So far, I have concluded that people can think of themselves (gender identity) across a spectrum of identities and they may have a body that could be on a spectrum with female at one end and male at the other. Female and male are just the extremes of the identity. An obvious question is whether or not there is any correlation between physical gender and gender identity, but I suspect that is a question that may prove impossible to fully answer.

Gender role and presentation
This is the way that a person interacts with the world. It is the way they dress and talk. It is about their mannerisms and deportment. This is the element of gender that actually matters. It matters, because it is how we interact with the world and how the world interacts with us.

In a world in which we have divided everything into a simplistic binary of female and male, we also have divided gender roles and presentation into a binary which correlates with a person’s assigned physical sex, based upon their external genitals.

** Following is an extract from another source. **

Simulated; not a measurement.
{"material": "amorphous La₂Si₂O₇", "defect": "interstitial C", "method": "These results are calculated by density functional theory, in the hybrid HSE06 unless a key names another functional. The film is modelled by 6 periodic cells, with no surface, which were chosen from 8 for a low energy, a wide gap and few dangling bonds. First the learned potential PET-MAD-S 1.6 quenched them from the melt at about 70 K/ps, with springs to keep hot anions from pairing. r²SCAN then aged each by keeping whichever of over 100 local disturbances lowered it, and r²SCAN+rVV10 relaxed it to zero stress. Plain r²SCAN then relaxed its atoms once more. Each site is a random hollow of a cell. The film only relaxes about the defect, and isn't melted or annealed with it, so an impurity that was there during growth may be bonded otherwise. The search can move the defect by a bond or more, and to another place at each charge. Our plane-wave PAW DFT code relaxed each charge at fixed volume and spin, first in r²SCAN (500 eV) from distorted starts and from the neighbouring charges' structures, and then in HSE06 (450 eV) from the best of those, at Γ. Spin–orbit coupling and zero-point motion are left out. Charged cells have Kumagai and Oba's correction, and vertical levels that of Gake et al., both in our own code, with the film's dielectric constants from perturbation theory in r²SCAN, at Γ in one to three of its cells.", "known_error": "In our tests, mostly on vacancies, H and main-group guests in oxides and nitrides, a site's thermodynamic level in HSE06 moved by 0.05 eV in VASP at the same structures (root mean square), by 0.2 in a cell four times as large, and by 0.2 with 60% more starts, which moved a mean of six sites by 0.1. Most hardly moved, and a few by 1 eV or more. Those starts moved HSE06's vertical levels by 0.4 eV, and formation energies in both HSE06 and r²SCAN by 0.2, apart from two sites in Si₃N₄. Where we compared them, HSE06's gaps of such cells lay from about 1.5 eV under measured ones (SiO₂ and AlN) to about 1 over (Nb₂O₅), so whether a level near an edge is in a real film's gap isn't settled.", "check_against_measurements": "In HSE06, eleven vertical levels in amorphous oxides were 0.9 eV from measured absorption, photoemission and detrapping energies (root mean square), which misses our bar of 0.6, though an absorption also has the attraction that these leave out. The error in a change was 1.2 eV, against 2.1 for predicting none. HSE06's thermodynamic levels in two silicate glasses failed against redox potentials in melts: under 80% of pairs were in order, and changes were worse than predicting none. A melt compensates each charge and these cells don't, and the errors follow the defect's charge, by about 1 eV for each unit.", "definitions": "A level is the Fermi level at which two relaxed charges are equal in energy, whatever barrier lies between them. A vertical level keeps the atoms of its first charge, and has no attraction between electron and hole. Each method's edges are its own highest filled and lowest empty levels of the same cell with nothing added. They can be tail states, and they and the film's own traps can lie on the miscoordinated atoms that a fast quench leaves. U is the level at which a charge gains an electron less that at which it loses one. It is given only at sites where every carrier is on or beside the defect, and the spin on the C changes in both steps with no bond between anions made or broken, so its mean needn't be the difference of the mean levels. A carrier counts as spread if under about half of it lies in a sphere of 15 atoms'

In countries such as the UK, there is an expectation that women will dress in skirts and feminine clothing; that they will be demure and submissive. Men are expected to be dominant and aggressive, to wear more rugged clothing and certainly not skirts. In Scotland, the traditional dress is a kilt. Call it a skirt at your peril: it is a kilt NEVER a skirt. There are many more elements as well, such as makeup, shoes, ways of talking and so on. There are all these different traits and clothing choices, all of which appear to be divided between male and female.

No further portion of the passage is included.